In my classroom, I make it very clear that I'm not there to be a "word police" - students get very concerned about their use of "lame" or "crazy," which I think is good awareness but ultimately, I'm less committed to word usage than I am to what the person using it is intending to do with that word. I don't have problems with ablebodied people using crip, though my expectation is that the person knows what claiming crip means and what kind of history, politics, and culture they are identifying with. Identity is often thrown around as if it were a label you put on or take off, but for me, it's also about a set of ethical responsibilities to be educated about an identity you are claiming for yourself. I have many disabled friends who hate the word "crip" for its associations with "cripple" as a slur and its gang association with the "Crips" - again, rather than a one-size-fit-all model, I'd always defer to the person I'm speaking with and identify them how they want to be identified. It's a simple kind of humility that dignifies how someone else wants to see themselves.
Do you think there will be other areas of cripistemology developed in order to tackle the ableism within other areas of academia? Do you think that it is important to have these other areas of academia center around cripistemology separate from others or do you eventually want them to come together to embrace cripistemology?

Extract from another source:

DFT results

Within PET-OMAD-S+D3(BJ) (machine-learned potential), NaCa2PO in P4/mmm is found to have a lowest zone-center optical phonon frequency (negative if imaginary) of 89.45 cm⁻¹. MgZnGe2As4 in Pc was studied in r2SCAN, where its lowest zone-center optical phonon frequency (negative if imaginary) equals 54.95 cm⁻¹. vanadium diarsenide (VAs2) in C2/m was studied in PET-OMAD-S (machine-learned potential), where its VRH shear modulus G equals 91.19 GPa, its Young's modulus E in the Hill approximation equals 220.0 GPa, its Poisson's ratio ν_H in the Hill approximation equals 0.206, its aggregate compressional wave velocity V_P equals 5.889 km/s, its transverse sound velocity v_t of the polycrystalline aggregate equals 3.582 km/s and its Debye temperature (elastic) equals 471.1 K. AcAlF6 in R-3m (P = 8 GPa) was studied in r2SCAN0, where its calculated E_g^dir equals 11.74 eV. Within HSE06, BaSrZnMoO6 in F-43m (remark: without LO-TO splitting) is found to have a highest phonon wavenumber at q = 0 (without LO–TO splitting) of 836 cm⁻¹. Within LDA, KAgC2 in P4/mmm (remark: without LO-TO splitting) is found to have a highest phonon wavenumber at q = 0 (without LO–TO splitting) of 2011 cm⁻¹. Measurements on it find a highest zone-centre phonon of 1963 cm⁻¹ (Raman). Within r2SCAN+D3(BJ), InGaSeTe in P3m1 (under biaxial strain of -1.5% in the (0001) plane) is found to have a lowest zone-center optical phonon frequency (negative if imaginary) of 15.98 cm⁻¹. Within HISS, VMoF6 in R-3 (+2.25% [11-20] uniaxial strain, lateral dimensions fixed) is found to have a highest spin moment of any atom of 2.033 Bohr magnetons, a strain energy E_s of 1.228 meV per atom and a σ_uniaxial (tensile > 0) of 1.261 GPa.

These are urgent and provocative questions that I grapple with as a junior scholar all the time. Given the state of academia, it is uncertain whether fields like Disability Studies have futures at all as more and more scholars are pushed out of the academy because of the lack of jobs and the corporatization of Higher Ed. I think though that the provocations by disabled scholars have begin to pervade other fields and have begin to catalyze a series of conversations about accessibility more broadly and the ableism of academic culture. The rise of fields like Mad Studies gesture to a real desire for an academy that really does include disabled people rather than keeps them out. I'm worried though about the "inclusion" of disability that's actually more marketing than real investments in disabled people - when disability becomes "marketable" like "Diversity, Equity, and Inclusion," it becomes all too convenient for institutions to claim they care and then profit from that virtue signaling rather than really invest in disabled scholars and disabled scholarship.